Task prompt: Down to the last line, restate the listing below exactly.

Provided material:
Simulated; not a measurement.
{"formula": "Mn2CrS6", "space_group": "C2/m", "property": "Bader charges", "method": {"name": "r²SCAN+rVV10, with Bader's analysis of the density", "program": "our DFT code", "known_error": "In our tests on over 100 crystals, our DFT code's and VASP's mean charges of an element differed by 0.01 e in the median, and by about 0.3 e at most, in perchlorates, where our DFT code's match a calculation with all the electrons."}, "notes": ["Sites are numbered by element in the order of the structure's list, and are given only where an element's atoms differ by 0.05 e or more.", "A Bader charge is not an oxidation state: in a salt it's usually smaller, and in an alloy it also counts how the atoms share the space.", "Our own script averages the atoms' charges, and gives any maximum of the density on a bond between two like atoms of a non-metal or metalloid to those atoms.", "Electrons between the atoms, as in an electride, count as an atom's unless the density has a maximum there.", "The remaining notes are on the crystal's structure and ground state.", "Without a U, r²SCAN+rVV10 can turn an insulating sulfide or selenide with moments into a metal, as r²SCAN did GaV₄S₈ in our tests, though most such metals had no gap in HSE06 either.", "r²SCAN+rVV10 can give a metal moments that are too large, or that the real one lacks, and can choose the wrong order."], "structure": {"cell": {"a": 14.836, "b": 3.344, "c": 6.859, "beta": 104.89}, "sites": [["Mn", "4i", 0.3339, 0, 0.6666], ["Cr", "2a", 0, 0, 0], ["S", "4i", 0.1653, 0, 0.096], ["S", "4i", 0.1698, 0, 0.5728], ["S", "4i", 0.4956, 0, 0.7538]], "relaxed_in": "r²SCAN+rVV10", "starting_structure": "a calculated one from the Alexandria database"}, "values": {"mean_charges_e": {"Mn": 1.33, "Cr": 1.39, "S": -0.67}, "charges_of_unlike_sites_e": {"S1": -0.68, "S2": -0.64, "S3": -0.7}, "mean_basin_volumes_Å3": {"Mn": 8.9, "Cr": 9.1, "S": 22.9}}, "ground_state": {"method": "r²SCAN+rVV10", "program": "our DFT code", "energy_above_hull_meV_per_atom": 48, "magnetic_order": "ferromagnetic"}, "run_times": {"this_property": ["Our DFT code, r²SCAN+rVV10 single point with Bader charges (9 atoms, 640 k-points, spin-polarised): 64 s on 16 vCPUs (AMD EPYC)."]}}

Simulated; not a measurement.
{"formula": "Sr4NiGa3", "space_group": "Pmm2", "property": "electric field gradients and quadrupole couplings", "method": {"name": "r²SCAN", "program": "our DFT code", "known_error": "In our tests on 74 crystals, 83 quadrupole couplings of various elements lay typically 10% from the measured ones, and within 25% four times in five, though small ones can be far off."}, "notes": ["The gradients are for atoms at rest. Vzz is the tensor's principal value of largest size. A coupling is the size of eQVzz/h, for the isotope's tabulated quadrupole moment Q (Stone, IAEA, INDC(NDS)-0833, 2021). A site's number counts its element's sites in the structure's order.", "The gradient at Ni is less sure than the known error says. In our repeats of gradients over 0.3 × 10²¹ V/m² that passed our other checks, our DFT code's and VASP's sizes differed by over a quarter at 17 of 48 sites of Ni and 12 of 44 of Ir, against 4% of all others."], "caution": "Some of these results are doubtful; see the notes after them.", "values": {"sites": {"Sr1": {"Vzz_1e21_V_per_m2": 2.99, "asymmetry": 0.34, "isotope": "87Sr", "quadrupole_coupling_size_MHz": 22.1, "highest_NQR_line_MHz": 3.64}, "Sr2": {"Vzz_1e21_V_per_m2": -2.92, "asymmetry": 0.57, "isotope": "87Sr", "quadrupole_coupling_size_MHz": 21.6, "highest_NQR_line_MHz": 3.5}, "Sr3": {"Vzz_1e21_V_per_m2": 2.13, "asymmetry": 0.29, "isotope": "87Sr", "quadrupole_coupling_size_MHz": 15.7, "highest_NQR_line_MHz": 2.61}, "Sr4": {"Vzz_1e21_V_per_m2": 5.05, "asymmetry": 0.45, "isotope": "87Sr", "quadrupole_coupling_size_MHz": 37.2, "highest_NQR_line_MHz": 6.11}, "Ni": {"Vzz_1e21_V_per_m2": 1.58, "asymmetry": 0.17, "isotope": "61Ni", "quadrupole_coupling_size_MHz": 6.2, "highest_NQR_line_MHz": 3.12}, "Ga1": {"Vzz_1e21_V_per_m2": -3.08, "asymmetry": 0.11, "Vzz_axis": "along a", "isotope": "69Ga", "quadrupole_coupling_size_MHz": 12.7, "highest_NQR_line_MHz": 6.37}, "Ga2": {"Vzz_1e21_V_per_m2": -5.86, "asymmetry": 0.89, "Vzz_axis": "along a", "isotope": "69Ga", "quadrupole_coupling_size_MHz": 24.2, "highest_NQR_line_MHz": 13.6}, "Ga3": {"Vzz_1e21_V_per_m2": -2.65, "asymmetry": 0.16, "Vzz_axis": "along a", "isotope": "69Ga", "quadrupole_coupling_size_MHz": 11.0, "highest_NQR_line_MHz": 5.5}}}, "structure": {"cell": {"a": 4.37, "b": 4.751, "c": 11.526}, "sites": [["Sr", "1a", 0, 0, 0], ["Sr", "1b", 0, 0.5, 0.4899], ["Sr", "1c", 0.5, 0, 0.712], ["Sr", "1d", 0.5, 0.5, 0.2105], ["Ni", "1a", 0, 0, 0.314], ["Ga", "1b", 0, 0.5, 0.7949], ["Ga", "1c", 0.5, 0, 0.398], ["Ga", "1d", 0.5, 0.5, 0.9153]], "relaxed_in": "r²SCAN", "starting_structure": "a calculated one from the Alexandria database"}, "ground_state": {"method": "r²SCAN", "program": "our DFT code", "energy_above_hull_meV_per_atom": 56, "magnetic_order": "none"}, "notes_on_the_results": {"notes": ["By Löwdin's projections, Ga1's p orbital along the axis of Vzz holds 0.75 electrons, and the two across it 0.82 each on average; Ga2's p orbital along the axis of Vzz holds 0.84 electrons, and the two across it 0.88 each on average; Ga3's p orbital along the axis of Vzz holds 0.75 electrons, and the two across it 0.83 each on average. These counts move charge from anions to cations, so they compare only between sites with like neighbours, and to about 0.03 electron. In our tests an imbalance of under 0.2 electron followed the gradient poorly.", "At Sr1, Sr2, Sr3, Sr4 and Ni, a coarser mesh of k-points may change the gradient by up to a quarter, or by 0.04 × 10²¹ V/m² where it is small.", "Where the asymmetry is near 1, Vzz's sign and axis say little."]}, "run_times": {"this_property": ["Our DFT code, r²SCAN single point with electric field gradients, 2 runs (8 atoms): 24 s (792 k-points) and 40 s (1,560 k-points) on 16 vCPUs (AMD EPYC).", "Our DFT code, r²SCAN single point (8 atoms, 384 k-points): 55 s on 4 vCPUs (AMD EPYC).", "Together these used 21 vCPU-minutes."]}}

Response for this exercise:
Simulated; not a measurement.
{"formula": "Mn2CrS6", "space_group": "C2/m", "property": "Bader charges", "method": {"name": "r²SCAN+rVV10, with Bader's analysis of the density", "program": "our DFT code", "known_error": "In our tests on over 100 crystals, our DFT code's and VASP's mean charges of an element differed by 0.01 e in the median, and by about 0.3 e at most, in perchlorates, where our DFT code's match a calculation with all the electrons."}, "notes": ["Sites are numbered by element in the order of the structure's list, and are given only where an element's atoms differ by 0.05 e or more.", "A Bader charge is not an oxidation state: in a salt it's usually smaller, and in an alloy it also counts how the atoms share the space.", "Our own script averages the atoms' charges, and gives any maximum of the density on a bond between two like atoms of a non-metal or metalloid to those atoms.", "Electrons between the atoms, as in an electride, count as an atom's unless the density has a maximum there.", "The remaining notes are on the crystal's structure and ground state.", "Without a U, r²SCAN+rVV10 can turn an insulating sulfide or selenide with moments into a metal, as r²SCAN did GaV₄S₈ in our tests, though most such metals had no gap in HSE06 either.", "r²SCAN+rVV10 can give a metal moments that are too large, or that the real one lacks, and can choose the wrong order."], "structure": {"cell": {"a": 14.836, "b": 3.344, "c": 6.859, "beta": 104.89}, "sites": [["Mn", "4i", 0.3339, 0, 0.6666], ["Cr", "2a", 0, 0, 0], ["S", "4i", 0.1653, 0, 0.096], ["S", "4i", 0.1698, 0, 0.5728], ["S", "4i", 0.4956, 0, 0.7538]], "relaxed_in": "r²SCAN+rVV10", "starting_structure": "a calculated one from the Alexandria database"}, "values": {"mean_charges_e": {"Mn": 1.33, "Cr": 1.39, "S": -0.67}, "charges_of_unlike_sites_e": {"S1": -0.68, "S2": -0.64, "S3": -0.7}, "mean_basin_volumes_Å3": {"Mn": 8.9, "Cr": 9.1, "S": 22.9}}, "ground_state": {"method": "r²SCAN+rVV10", "program": "our DFT code", "energy_above_hull_meV_per_atom": 48, "magnetic_order": "ferromagnetic"}, "run_times": {"this_property": ["Our DFT code, r²SCAN+rVV10 single point with Bader charges (9 atoms, 640 k-points, spin-polarised): 64 s on 16 vCPUs (AMD EPYC)."]}}

Simulated; not a measurement.
{"formula": "Sr4NiGa3", "space_group": "Pmm2", "property": "electric field gradients and quadrupole couplings", "method": {"name": "r²SCAN", "program": "our DFT code", "known_error": "In our tests on 74 crystals, 83 quadrupole couplings of various elements lay typically 10% from the measured ones, and within 25% four times in five, though small ones can be far off."}, "notes": ["The gradients are for atoms at rest. Vzz is the tensor's principal value of largest size. A coupling is the size of eQVzz/h, for the isotope's tabulated quadrupole moment Q (Stone, IAEA, INDC(NDS)-0833, 2021). A site's number counts its element's sites in the structure's order.", "The gradient at Ni is less sure than the known error says. In our repeats of gradients over 0.3 × 10²¹ V/m² that passed our other checks, our DFT code's and VASP's sizes differed by over a quarter at 17 of 48 sites of Ni and 12 of 44 of Ir, against 4% of all others."], "caution": "Some of these results are doubtful; see the notes after them.", "values": {"sites": {"Sr1": {"Vzz_1e21_V_per_m2": 2.99, "asymmetry": 0.34, "isotope": "87Sr", "quadrupole_coupling_size_MHz": 22.1, "highest_NQR_line_MHz": 3.64}, "Sr2": {"Vzz_1e21_V_per_m2": -2.92, "asymmetry": 0.57, "isotope": "87Sr", "quadrupole_coupling_size_MHz": 21.6, "highest_NQR_line_MHz": 3.5}, "Sr3": {"Vzz_1e21_V_per_m2": 2.13, "asymmetry": 0.29, "isotope": "87Sr", "quadrupole_coupling_size_MHz": 15.7, "highest_NQR_line_MHz": 2.61}, "Sr4": {"Vzz_1e21_V_per_m2": 5.05, "asymmetry": 0.45, "isotope": "87Sr", "quadrupole_coupling_size_MHz": 37.2, "highest_NQR_line_MHz": 6.11}, "Ni": {"Vzz_1e21_V_per_m2": 1.58, "asymmetry": 0.17, "isotope": "61Ni", "quadrupole_coupling_size_MHz": 6.2, "highest_NQR_line_MHz": 3.12}, "Ga1": {"Vzz_1e21_V_per_m2": -3.08, "asymmetry": 0.11, "Vzz_axis": "along a", "isotope": "69Ga", "quadrupole_coupling_size_MHz": 12.7, "highest_NQR_line_MHz": 6.37}, "Ga2": {"Vzz_1e21_V_per_m2": -5.86, "asymmetry": 0.89, "Vzz_axis": "along a", "isotope": "69Ga", "quadrupole_coupling_size_MHz": 24.2, "highest_NQR_line_MHz": 13.6}, "Ga3": {"Vzz_1e21_V_per_m2": -2.65, "asymmetry": 0.16, "Vzz_axis": "along a", "isotope": "69Ga", "quadrupole_coupling_size_MHz": 11.0, "highest_NQR_line_MHz": 5.5}}}, "structure": {"cell": {"a": 4.37, "b": 4.751, "c": 11.526}, "sites": [["Sr", "1a", 0, 0, 0], ["Sr", "1b", 0, 0.5, 0.4899], ["Sr", "1c", 0.5, 0, 0.712], ["Sr", "1d", 0.5, 0.5, 0.2105], ["Ni", "1a", 0, 0, 0.314], ["Ga", "1b", 0, 0.5, 0.7949], ["Ga", "1c", 0.5, 0, 0.398], ["Ga", "1d", 0.5, 0.5, 0.9153]], "relaxed_in": "r²SCAN", "starting_structure": "a calculated one from the Alexandria database"}, "ground_state": {"method": "r²SCAN", "program": "our DFT code", "energy_above_hull_meV_per_atom": 56, "magnetic_order": "none"}, "notes_on_the_results": {"notes": ["By Löwdin's projections, Ga1's p orbital along the axis of Vzz holds 0.75 electrons, and the two across it 0.82 each on average; Ga2's p orbital along the axis of Vzz holds 0.84 electrons, and the two across it 0.88 each on average; Ga3's p orbital along the axis of Vzz holds 0.75 electrons, and the two across it 0.83 each on average. These counts move charge from anions to cations, so they compare only between sites with like neighbours, and to about 0.03 electron. In our tests an imbalance of under 0.2 electron followed the gradient poorly.", "At Sr1, Sr2, Sr3, Sr4 and Ni, a coarser mesh of k-points may change the gradient by up to a quarter, or by 0.04 × 10²¹ V/m² where it is small.", "Where the asymmetry is near 1, Vzz's sign and axis say little."]}, "run_times": {"this_property": ["Our DFT code, r²SCAN single point with electric field gradients, 2 runs (8 atoms): 24 s (792 k-points) and 40 s (1,560 k-points) on 16 vCPUs (AMD EPYC).", "Our DFT code, r²SCAN single point (8 atoms, 384 k-points): 55 s on 4 vCPUs (AMD EPYC).", "Together these used 21 vCPU-minutes."]}}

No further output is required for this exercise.